Billion-Scale Graph Foundation Models
Maya Bechler-Speicher, Yoel Gottlieb, Andrey Isakov, David Abensur, Ami Tavory, Daniel Haimovich, Ido Guy, Udi Weinsberg
TL;DR
This work introduces GraphBFF, the first end-to-end recipe for billion-parameter Graph Foundation Models (GFMs) that operate on billion-scale heterogeneous graphs. At its core is the GraphBFF Transformer, which fuses Type-Conditioned Attention and Type-Agnostic Attention with a sparse softmax to achieve scalable expressivity for complex graphs. The authors establish neural scaling laws for GFMs, showing predictable loss reductions when jointly scaling model size $N$ and data size $D$, and they demonstrate a 1.4B-parameter GraphBFF pretrained on one billion edges achieving strong zero-shot, few-shot, and probing performance across ten downstream tasks unseen during training. Practical contributions include novel batching strategies (KL-Batching and Round-Robin Batching) and fine-tuning methods, along with a rigorous analysis of when and how GFMs improve over task-specific baselines. The results highlight coupled data–model bottlenecks and offer a principled blueprint for deploying industrial-scale GFMs on heterogeneous graphs, while outlining key open questions and opportunities for future work.
Abstract
Graph-structured data underpins many critical applications. While foundation models have transformed language and vision via large-scale pretraining and lightweight adaptation, extending this paradigm to general, real-world graphs is challenging. In this work, we present Graph Billion- Foundation-Fusion (GraphBFF): the first end-to-end recipe for building billion-parameter Graph Foundation Models (GFMs) for arbitrary heterogeneous, billion-scale graphs. Central to the recipe is the GraphBFF Transformer, a flexible and scalable architecture designed for practical billion-scale GFMs. Using the GraphBFF, we present the first neural scaling laws for general graphs and show that loss decreases predictably as either model capacity or training data scales, depending on which factor is the bottleneck.
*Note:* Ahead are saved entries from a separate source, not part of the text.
formula; symmetry; case; theory; remark; energy measured from that of the P3m1 ordering with an unlike-pair fraction of 17% [meV per atom]
ordered Mg0.5Zn0.5O; P3m1, no. 156; P3m1 order with 33% unlike pairs; MACE-MPA-0 (machine-learned potential); -; -2.029
Ga2AlN3; P6_3mc, no. 186; -; optB88-vdW; doubtful: it includes the strain energy of another functional's geometry; -0.075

With r²SCAN+rVV10 shifted to the HSE06 gap, we obtain for Tl2MnSiS4 (C2/c, monoclinic) a direct absorption edge (α = 1 μm⁻¹) of 2.99 eV, a computed absorption onset energy minus bandgap of 0.07 eV, a direct absorption edge (α = 10 μm⁻¹) of 3.24 eV, a direct optical absorption coefficient α at λ = 589 nm of 0.00 per μm and a limiting efficiency of a 0.5-micrometre-thick solar cell based on the direct absorption spectrum of 4.6 %. Calculations on HfNbPt4 (C2/m, monoclinic) with r²SCAN yield an absorptive part of the interband relative permittivity at 3 eV of 25 and an absorptive part of the interband relative permittivity at 5 eV of 13.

Computed values

According to VASP (PBEsol), Re Σ7(21-30) grain boundary with two B atoms has a boundary energy of -0.065 J/m², a work of separation of 6.51 J/m² and an embrittling potency of -1.10 eV per solute. At the r2SCAN meta-GGA level, LaBi2 (space group Cmcm) (no spin) shows a volume of 32 Å³/atom.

Calculated properties

gas-phase dissociative ionization e⁻ + CH2FCH=CH2 → allyl + F⁺ + 2 e⁻, parent molecule: 3-fluoropropene, allyl: allyl radical / B2GP-PLYP-D3(BJ)//ωB97X-D3(BJ) (remark: this method's mean absolute error is over its lab check's limit) / thermochemical threshold energy at 0 K: 21.46 eV
dissociative electron attachment to gas-phase WO₂ yielding O⁻ and WO / ωB97M-V//ωB97X-D3(BJ) (remark: not checked against measurements; spin-contaminated; a ground state's spin is unsure) / thermochemical threshold energy at 0 K: 5.09 eV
| Crystal | Symmetry | Case | expt. | Method | Remark | Result |
|---|---|---|---|---|---|---|
| CsCdInCl₆ | P312 | - | - | AM05 | - | calculated smallest direct gap 3.698 eV |
| Co₃Cu₅ | P4mm | - | - | SevenNet-l3i5 (machine-learned potential) | - | shear modulus (Hill average) 54.80 GPa; Young's modulus (Hill average) 149.8 GPa; elastic constant C11 217.2 GPa; elastic constant C12 181.7 GPa; elastic constant C13 162.5 GPa; elastic constant C33 237.9 GPa |
| Cr3S4 | R-3 | at 2 GPa | - | DFT (LDA) | - | density of states within about 0.4 eV of the Fermi level 0.672 states/eV per atom |
| KSbI4 | C2/m | - | - | rev-vdW-DF2 | - | formation energy -1.00 eV per atom |
| Nb2MoAl12 | Cm | +1% uniaxial strain along [010], other dimensions held | - | DFT-PBEsol | - | density of states within about 0.4 eV of the Fermi level 0.459 states/eV per atom; energy relative to the unstrained cell 0.975 meV/atom; uniaxial stress, positive in tension 2.077 GPa |
| pyrite-type PbO₂ | - | +4.5% axial strain along [001] at fixed cross-section | unstrained PbO2 (β, P42/mnm): optical gap 1.7 eV | TM | - | calculated band gap 0.00 eV |
| MgTe | F-43m | at 4.5 GPa | - | WC | - | hole mass (harmonic mean over directions) 0.407 m_e |
| ordered Mg₀.₅Hg₀.₂₅Cd₀.₂₅Te | P3m1 | - | - | WC | - | hole mass (harmonic mean over directions) 0.189 m_e |
| ZnSeO₄ | I4₁/a | lattice fixed to that of ZnMoO₄ | - | DFT-PBEsol | - | hole mass (harmonic mean over directions) 2.564 m_e |
| RuCu2Al3 | P-3m1 | - | - | hybrid DFT (HSE06) | - | calculated band gap 0.00 eV |
| Ni₂HfGe₂ | I4/mmm | - | - | hybrid DFT (HSE06) | - | density of states within about 0.2 eV of the Fermi level 0.335 states/eV per atom |
| Pd2CuIn | P4/mmm | +2% biaxial strain in the (110) plane, other dimensions held | - | r2SCAN+SOC | doubtful | mean Fermi velocity 5.870 10⁵ m/s |
| Ag₂Cu₄Ir | Imm2 | - | - | DFT-PBEsol | - | formation energy 0.19 eV per atom |
| NiAg₂CuO₄ | P2/m | +0.5% (001) biaxial strain | - | DFT-PBEsol | doubtful | volume 11.5 Å³ per atom |
| ordered NbAl₀.₅Ga₀.₅ | Fdd2 | - | - | DFT (r2SCAN) | - | density 7.048 g/cm³; mean distance to the nearest neighbour 2.536 Å |
| YPdGeSi | Cmcm | - | - | PET-OMat-S (machine-learned potential) | - | bulk modulus 99 GPa |
| Bi₂Se | P3̄m1 | [112̄0]–[11̄00] shear strain: +2.25% | - | PET-OMat-S+D3(BJ) (machine-learned potential) | - | energy relative to the unstrained cell 0.744 meV/atom; shear stress 0.356 GPa |
| Hf₂CN₄ | P3̄m1 | +2% (0001) biaxial strain | - | hybrid DFT (HSE06) | - | mean electron effective mass 0.89 electron masses |
| Cu₂MoSe₄ | I4̄2m | - | - | hybrid DFT (HSE06) | - | onset of strong absorption (10 per μm) 2.139 eV; reflectance at 589 nm 36.87 %; refractive index at 589 nm 4.057; extinction coefficient at 589 nm 0.363; refractive index at 193 nm 1.648; extinction coefficient at 193 nm 1.544 |
| Cd3HgZn4S8 | R3m | - | - | Stillinger-Weber (force field) | - | shear modulus (Hill average) 35.21 GPa; Young's modulus (Hill average) 92.20 GPa; elastic constant C11 136.7 GPa; elastic constant C12 55.14 GPa; elastic constant C13 52.29 GPa; elastic constant C33 132.3 GPa |
| AtBr₂F | Cmc2₁ | - | - | TASK | - | mean electron effective mass 1.04 electron masses |
| BaScGa₂O₆ | R3̄ | - | - | MACE-MPA-0 (machine-learned potential) | - | shear modulus (Hill average) 29.80 GPa; Young's modulus (Hill average) 81.00 GPa; elastic constant C11 184.3 GPa; elastic constant C12 82.25 GPa; elastic constant C13 46.78 GPa; elastic constant C33 152.9 GPa |
| TiSe₂ | P6₃mc | (0001)-plane biaxial strain: -3%, cell clamped out of plane | - | PBEsol+DMFT | - | largest lasting moment of a d shell in the paramagnet 0.060 μB; largest instantaneous moment of a d shell 1.491 μB; mass enhancement of the quasiparticles 1.105 |
| TiGa₇ | Fm3̄m | - | - | DFT (r2SCAN) | - | formation energy -0.04 eV per atom |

First-principles data

According to r2SCAN, Cu_Ni in a-Ni50Zr50 (averaged over the different sites) (remark: this method missed its lab check; a learned potential made the glass; only 1 site gave a value; sites were chosen for an easy hop of the host's atom) has an activation energy of the vacancy hop relative to Ni's own (barrier difference less binding) of -0.03 eV.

DFT results

Compound, Case, Method, Remark, Result
interstitial H2 molecule in 4:1:1 amorphous In-Ga-Zn oxide (ratio In:Ga:Zn), "Fermi energy at the conduction band edge, relative to gaseous H2", r2SCAN, a learned potential made the glass; not checked against measurements, "standard deviation over sites beside voids of the formation energy (charge 0, where H2 stays whole) 0.16 eV"
interstitial molecular N2 in amorphous indium zinc oxide (In:Zn = 1:2), "Fermi energy at the conduction band edge, relative to gaseous N2", r2SCAN, a learned potential made the glass; not checked against measurements; without dispersion, standard deviation over sites beside voids of the formation energy (charge 0) 0.46 eV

Simulation summary

| formula | functional | remark | adsorption energy at the step foot, relative to the free atom (negative = bound) [eV] |
|---|---|---|---|
| lone Cu adatom at a square-microfaceted A step on Ru(0001) | r2SCAN+rVV10 | this method missed its lab check on metal adatoms; the slab's magnetism may be an artefact | -4.418 |
| isolated Ir adatom at an Ru-alloyed A-type step edge on Ir(111) (Ru in alternate edge sites) | DFT (PBEsol) | the same calculation in r2SCAN+rVV10 missed its lab check on metal adatoms; the added element's arrangement is assumed | -7.896 |
| Cu adatom at a close-packed step edge on Cu(100) | r2SCAN+rVV10 | this method missed its lab check on metal adatoms | -3.867 |
| single Mo adatom at an Bi-substituted close-packed step of Mo(110), with every second edge atom replaced by Bi | r2SCAN+rVV10 | this method missed its lab check on metal adatoms; the adatom is metastable, as it's lower once it enters or rearranges the surface; the slab's magnetism may be an artefact; the added element's arrangement is assumed | -5.020 |
| isolated Rh adatom at an Si-alloyed A-type step edge on Rh(111) (Si in alternate edge sites) | r2SCAN+rVV10 | this method missed its lab check on metal adatoms; the adatom is metastable, as it's lower once it enters or rearranges the surface; the slab's magnetism may be an artefact; the added element's arrangement is assumed | -5.523 |
| isolated cobalt adatom at an A step on Co(0001) | r2SCAN+rVV10 | this method missed its lab check on metal adatoms | -4.560 |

Calculated properties

Task: estimate the DFT (r2SCAN) result for the (010) surface of NaLiCa2Lu2Si2O8F4 (P21) (remark: may be polar).
Answer: specific surface energy 0.98 J m⁻²

Q: What does DFT (r2SCAN) give for the (100) surface of MgAl6GeP8 (Pmn21)?
A: The specific surface energy is 0.88 J m⁻².

Q: What does DFT (r2SCAN) give for the (001) surface plane of BaMgH₃Br (Pnma)?
A: The specific surface energy is 0.28 J m⁻².

Task: estimate the DFT (r2SCAN) result for the (0001) surface plane of La₅Y₃O₁₂ (P3m1).
Answer: specific surface energy 0.93 J m⁻²

Q: What does r²SCAN+rVV10 give for the (100) surface plane of ZnGaAlGeP₄ (I4̄)?
A: The specific surface energy is 1.26 J m⁻².

Task: estimate the DFT (r2SCAN) result for the (103) surface of Pb15NiS32 (I4) (no spin).
Answer: specific surface energy 0.35 J m⁻²

Task: estimate the r²SCAN+rVV10 result for the (130) surface plane of Ac₃SbP₂ (Immm).
Answer: specific surface energy 0.70 J m⁻²

Task: estimate the DFT-PBEsol result for the (113̄) surface plane of TiMo₇N₁₂ (Cm).
Answer: specific surface energy 1.99 J m⁻²

Q: What does r²SCAN+rVV10 give for the (0001) surface plane of ordered WTe₀.₅Se₁.₅ (R3m)?
A: The specific surface energy is 0.19 J m⁻².

Task: estimate the DFT (r2SCAN) result for the (001) surface plane of FePd₆ (C2/m).
Answer: specific surface energy 1.79 J m⁻²

Q: What does DFT (r2SCAN) give for the (102) surface plane of AgZn₂AlS₄ (I4̄2m)?
A: The specific surface energy is 0.56 J m⁻².

Q: What does DFT (LDA) give for the (112) surface plane of Pt₄CuAl (Cm)?
A: The specific surface energy is 1.99 J m⁻².

Q: What does r²SCAN+rVV10 give for the (001) surface plane of Ca₃CdSe₄ (I4/mmm)?
A: The specific surface energy is 0.54 J m⁻².

Task: estimate the DFT (r2SCAN) result for the (010) surface plane of Cu₆Au₃Ge (P2₁/m).
Answer: specific surface energy 1.04 J m⁻²

Q: What does DFT (r2SCAN) give for the (02-21) surface of CaAl3 (R-3m)?
A: The specific surface energy is 0.93 J m⁻².

Q: What does DFT (r2SCAN) give for the (02-21) surface of Zr2BeAl3 (R-3m)?
A: The specific surface energy is 1.90 J m⁻².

MACE-MPA-0 (machine-learned potential) predicts that Cd3Zn3O2Te4 in Cm has a cell volume per atom of 26.6 Å^3/atom. AM05 gives Rh5Ni in P4/mmm (ε_[001] = +1%, uniaxial) a cell volume per atom of 13.0 Å^3/atom.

DFT results

Task: estimate the LAK result for NiCoS2 (P-4m2) (remark: not the ground state).
Answer: total magnetic moment per atom 0.65 μ_B/atom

First-principles data

Crystal, Space group, Functional, Result
BaRhO6I, No. 149, r2SCAN+D3(BJ)-ATM, wavenumber of the lowest-lying optical phonon at the Brillouin zone centre (negative if imaginary) 95.11 cm^-1; average ε_∞ 4.322; directionally averaged long-wavelength refractive index 2.079; optical anisotropy Δn (n_e − n_o) -0.429
ordered Sc1.5Ga0.5YN3, No. 156, HISS, average volume per atom 14.2 Å3/atom
LaAs2 (lanthanum diarsenide), No. 11, MACE-MPA-0 (machine-learned potential), wavenumber of the lowest-lying optical phonon at the Brillouin zone centre (negative if imaginary) -104.3 cm^-1
Ag2SnCdCl6, No. 146, evGW0@r2SCAN, calculated lowest direct bandgap 4.824 eV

formula & symmetry & system & method & remark & result \\
\hline
orthorhombic As$_{3}$Ga$_{8}$P$_{3}$Sb$_{2}$ & No. 38 & neutral missing Ga atom (v$_\text{Ga}$) (next to 4 P), cell size N$_{atoms}$ = 32 & PBEsol & - & calculated widest gap near the Fermi level 0.299 eV; calculated gap between filled and empty levels 0.000 eV \\
tetragonal B$_{2}$V$_{3}$ & No. 127 & Sb substituting for vanadium (Sb$_\text{V}$) (12-fold site), sublattice concentration 1/18 & SOGGA & - & density of states within about 0.4 eV of the Fermi level 0.396 states/eV per atom \\
Sn5Ge6Si5 & P3m1 & neutral Ge vacancy (site 1 of 6), 64-atom cell, from the pure elements & HSE06 & doubtful: it includes the strain energy of another functional's geometry & defect formation energy 3.60 eV \\
K2AsHF6 & P1 & neutral F vacancy (site 5 of 6), 30-atom cell & HSE06 & - & calculated widest gap near the Fermi level 2.786 eV; calculated gap between filled and empty levels 2.786 eV; net spin moment of the cell 1 μB \\
orthorhombic Al$_{2}$Co$_{10}$NbPt$_{2}$W & No. 44 & - & r2SCAN & - & density of states within about 0.4 eV of the Fermi level 0.798 states/eV per atom; spin polarisation near the Fermi level -38.83 %; largest spin moment on one atom 1.632 μB; energy of mixing from NbCo5PtAl and WCo5PtAl in the Amm2 structure 0.965 meV/atom \\
tetragonal HfO$_{6}$ScTa & No. 102 & (1 0 0)-oriented surface, thickness t = 7.2 Å & r2SCAN & - & surface energy 1.38 J/m2 \\
orthorhombic NbPtSi & No. 62 & (1 1 0)-oriented surface, thickness t = 8.2 Å & r2SCAN & - & surface energy 2.33 J/m2 \\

The GraphBFF framework provides concrete methodologies for data batching, pretraining, and fine-tuning for building GFMs at scale. We demonstrate the effectiveness of the framework with an evaluation of a 1.4 billion-parameter GraphBFF Transformer pretrained on one billion samples. Across ten diverse, real-world downstream tasks on graphs unseen during training, spanning node- and link-level classification and regression, GraphBFF achieves remarkable zero-shot and probing performance, including in few-shot settings, with large margins of up to 31 PRAUC points. Finally, we discuss key challenges and open opportunities for making GFMs a practical and principled foundation for graph learning at industrial scale.